78. As mentioned earlier, it is possible that certain AC Y and delta networks cannot be converted. Consider the circuit of Figure \(\PageIndex{46}\). Can this circuit be converted with a practical outcome? Why/why not?

Figure \(\PageIndex{46}\)

## Simulation

79. Verify the voltage computed for problem 1 by running a transient analysis.

80. Verify the voltage computed for problem 4 by running a transient analysis.

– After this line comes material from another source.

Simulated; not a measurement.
{"formula": "CrOCl", "space_group": "Pmmn", "property": "lattice thermal conductivity", "of": {"temperature_K": 600}, "method": {"name": "the phonons' Boltzmann equation with three-phonon, four-phonon and isotope scattering but none by spins, and wave-like tunnelling between branches, on forces from r²SCAN+U+rVV10", "program": "The DFT code, phono3py 4.13 and FourPhonon 1.3, with our own scripts for the force constants", "known_error": "In our test of r²SCAN+rVV10 near 300 K on 14 crystals of layers or chains, and none of molecules, it was typically a factor of 1.4 from the measured value, and mostly too high. None of those was a metal or a magnet, or held hydrogen."}, "notes": ["The conductivity is a mean over directions, for the perfect lattice as it is at 0 K, whether or not that survives to this temperature.", "The force constants were fitted to the forces in 156 randomly displaced supercells, with Born charges found by perturbation theory with PBEsol+U, on the crystal as relaxed in that, with a U of 2.8 eV on Cr.", "Across weak bonds the value is the least sure: in three layered crystals, other random supercells moved it by 11 to 24%, and the ratio of the best direction to the worst by up to 37%.", "The forces are those of the ferromagnetic state that was calculated, at 0 K. Heat that the spins carry is left out, and so is their scattering of phonons. That scattering would lower the lattice's part, above all where the spins are disordered. In our test at 300 K, MnF₂, MnO and MnTe, and NiO and Fe₂O₃ with a U, came out at 0.7 to 1.4 times their measured conductivities, but Cr₂O₃ at 3.4 times.", "The strongest bonds set the cubic forces' share, which says little of a loosely held atom.", "The carriers' medians are weighted by the heat that each mode carries, and that of the free path needn't be the product of the other two. These medians follow whichever modes still carry the heat, so more scattering can raise them.", "The carriers' speed along a direction is only its part that way, and the figures that name no direction are of the mean.", "Branches are counted from the lowest at each wavevector.", "The phonons' mesh has 1,995 wavevectors, and a listed mode's share of the heat is that of all its equivalent wavevectors together. The modes nearest Γ also stand for the longer waves that the mesh misses, so their shares, and those of the lowest frequencies, depend on the mesh. The four-phonon rates are sampled at random, so the lifetime and share of a mode that is scattered mostly that way can be far off.", "Tunnelling between branches is in the conductivity, and is left out of the shares of the heat and of the medians.", "The grains' walls are taken to scatter every phonon. The values by axis within one grain include tunnelling.", "The crystal is taken as perfectly ordered, and any mixing of its elements on one kind of site, as in a solid solution, would usually lower the conductivity, and greatly if their masses differ widely.", "The heat capacity and the diffusivity too are the vibrations' alone.", "Wavevectors q are in the reciprocal axes of the conventional cell.", "The remaining notes are on the crystal's structure and ground state.", "In our tests on oxides, the gap in r²SCAN with a U missed measured ones by 0.5 eV on average, and was about as often too wide as too narrow.", "r²SCAN+U+rVV10 can choose the wrong magnetic order, or give one to a crystal that really has none."], "caution": "Some of these results are doubtful; see the notes after them.", "values": {"conductivity_W_per_m_K": 12, "conductivity_by_axis_W_per_m_K": {"a": 20, "b": 16, "c": 0.98}, "isotopically_pure_conductivity_W_per_m_K": 12, "conductivity_in_100_nm_grains_W_per_m_K": 8.1, "conductivity_by_axis_within_one_100_nm_grain_W_per_m_K": {"a": 14, "b": 10, "c": 0.56}, "frequency_below_which_heat_is_carried_in_100_nm_grains_cm-1": {"50%": 144, "90%": 378}, "percent_of_heat_by_the_lowest_three_branches_in_100_nm_grains": 52, "lattice_thermal_diffusivity_mm2_per_s": 5.0, "isochoric_heat_capacity_MJ_per_m3_K": 2.46, "heat_carriers": {"median_free_path_nm": 24, "median_speed_km_per_s": 3.8, "median_lifetime_ps": 6.0, "percent_of_heat_capacity_that_carries_half_the_heat": 2.4}, "heat_carriers_along_the_best_direction": {"median_speed_km_per_s": 3.5, "median_lifetime_ps": 5.7, "percent_of_heat_capacity_that_carries_half_the_heat": 1.7}, "heat_carriers_along_the_worst_direction": {"median_speed_km_per_s": 1.8, "median_lifetime_ps": 34, "percent_of_heat_capacity_that_carries_half_the_heat": 0.07}, "frequency_below_which_heat_is_carried_cm-1": {"50%": 92, "90%": 292}, "percent_of_heat_by_frequency_cm-1": {"0 to 50": 30, "50 to 100": 22, "100 to 150": 14, "150 to 200": 17, "200 to 250": 5, "250 to 300": 3, "300 to 350": 2, "350 to 400": 2, "400 to 450": 1, "450 to 500": 2, "over 500": 3}, "percent_of_heat_by_branch": {"1": 11, "2": 25, "3": 29, "4": 11, "5": 7, "6": 3, "7 to 18": 14}, "modes_that_carry_the_most_heat": [{"branch": 2, "at": "q = (0, 1/15, 0)", "equivalent_wavevectors": 2, "frequency_cm-1": 24, "speed_km_per_s": 4.1, "lifetime_ps": 380, "percent_of_heat": 4.3}, {"branch": 2, "at": "q = (1/19, 0, 0)", "equivalent_wavevectors": 2, "frequency_cm-1": 22, "speed_km_per_s": 3.9, "lifetime_ps": 440, "percent_of_heat": 4.2}, {"branch": 3, "at": "q = (1/19, 0, 1/7)", "equivalent_wavevectors": 4, "frequency_cm-1": 43, "speed_km_per_s": 6.8, "lifetime_ps": 40, "percent_of_heat": 2.2}, {"branch": 3, "at": "q = (1/19, 0, 0)", "equivalent_wavevectors": 2, "frequency_cm-1": 41, "speed_km_per_s": 7.3, "lifetime_ps": 64, "percent_of_heat": 2.1}, {"branch": 2, "at": "q = (0, 1/15, 1/7)", "equivalent_wavevectors": 4, "frequency_cm-1": 27, "speed_km_per_s": 3.7, "lifetime_ps": 100, "percent_of_heat": 1.7}, {"branch": 3, "at": "q = (1/19, 1/15, 1/7)", "equivalent_wavevectors": 8, "frequency_cm-1": 57, "speed_km_per_s": 6.1, "lifetime_ps": 20, "percent_of_heat": 1.6}, {"branch": 3, "at": "q = (1/19, 1/15, 0)", "equivalent_wavevectors": 4, "frequency_cm-1": 56, "speed_km_per_s": 6.2, "lifetime_ps": 33, "percent_of_heat": 1.5}, {"branch": 2, "at": "q = (1/19, 0, 1/7)", "equivalent_wavevectors": 4, "frequency_cm-1": 25, "speed_km_per_s": 3.6, "lifetime_ps": 85, "percent_of_heat": 1.3}], "heat_capacity_weighted_anharmonic_linewidth_percent_of_frequency": 1.8, "cubic_forces_at_classical_thermal_displacements_percent_of_harmonic": 20, "four_phonon_percent_of_heat_carrying_phonons_scattering": 20, "tunnelling_percent_of_conductivity": 1}, "structure": {"origin_choice": 2, "cell": {"a": 3.19, "b": 3.858, "c": 7.706}, "sites": [["Cr", "2a", 0.25, 0.25, 0.1091], ["O", "2b", 0.25, 0.75, 0.0538], ["Cl", "2b", 0.25, 0.75, 0.6713]], "relaxed_in": "r²SCAN+U+rVV10 (U = 1 eV on Cr)", "starting_structure": "a calculated one from the Materials Project"}, "ground_state": {"method": "r²SCAN+U+rVV10", "program": "dft", "energy_above_hull_meV_per_atom": 24, "magnetic_order": "ferromagnetic", "kind_of_order_is_decided_in_this_method": false}, "notes_on_the_results": {"notes": ["The conductivity would be 33% higher without four-phonon scattering, and 3% lower in the relaxation-time approximation.", "Our own correction for the longest sound waves, which phono3py's mesh samples poorly, gives 9% of the conductivity.", "By the fitted force constants, the lowest optical mode at Γ is 102 cm⁻¹, moving the atoms mostly along b, with 98% of its kinetic energy on Cl; and the lowest mode of the waves that double the cell, at q = (0, 0, 1/2), is 29 cm⁻¹, moving the atoms mostly along b, with 55% of its kinetic energy on Cr, 28% on Cl and 17% on O. Under 40 cm⁻¹ the fit can be off by tens of cm⁻¹, and can hide a weak instability. A mode can be low because its atoms are heavy, so these shares needn't show which atom is held most loosely.", "A separate calculation of its harmonic spectrum, by frozen waves, found no imaginary mode at its own wavevectors.", "The remaining notes are on the crystal's structure and ground state.", "The magnetic order is undecided, since the lowest states are too close to rank with confidence.", "The gap depends on the order: in r²SCAN+U+rVV10 and on the same k-points, another state, with opposed spins and no net moment, has a gap that is 0.10 eV wider."]}, "run_times": {"this_property": ["Drawing of randomly displaced supercells: 1 s on 4 vCPUs (AMD EPYC).", "r²SCAN+U+rVV10 single point, 160 runs (spin-polarised): from 5 s (18 atoms, 20 k-points) to 22 s (30 atoms, 20 k-points) on 16 vCPUs, summing to 31 min.", "PBEsol+U single point (6 atoms, 100 k-points, spin-polarised): 5 s on 4 vCPUs (AMD EPYC).", "PBEsol+U relaxation (6 atoms, 100 k-points, spin-polarised, 9 steps): 19 s on 4 vCPUs (AMD EPYC).", "PBEsol+U relaxation (6 atoms, 378 k-points, spin-polarised, 2 steps): 6 s on 16 vCPUs (AMD EPYC).", "PBEsol+U single point with band energies, 3 runs (6 atoms, 378 k-points, spin-polarised): from 9 s (bands at 17 k-points) to 16 s (bands at 110 k-points) on 4 vCPUs (AMD EPYC), summing to 37 s.", "PBEsol+U DFPT permittivity and Born charges with their ground state (6 atoms, 168 k-points, further k-points of its own for the field's response, spin-polarised): 22 s on 16 vCPUs (AMD EPYC).", "phono3py and FourPhonon, phonon Boltzmann transport with three-phonon scattering and randomly sampled four-phonon processes, after a fit of force constants to given forces (6 atoms, 1,995 three-phonon q-points): 4.3 min on 16 vCPUs (AMD EPYC).", "Together these used 9.7 vCPU-hours."]}}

81. Using multiple transient analysis simulations, compare the original circuit of problem 54 to its converted equivalent. Do this by connecting various components to the output terminals, trying several different impedance values and checking to see if the two circuits always produce the same voltage across this impedance.

82. Using multiple transient analysis simulations, compare the original circuit of problem 59 to its converted equivalent. Do this by connecting various components to the output terminals, trying several different impedance values and checking to see if the two circuits always produce the same voltage across this impedance.

83. Run a transient analysis to verify the design of problem 70.

84. Run a transient analysis to verify the design of problem 71.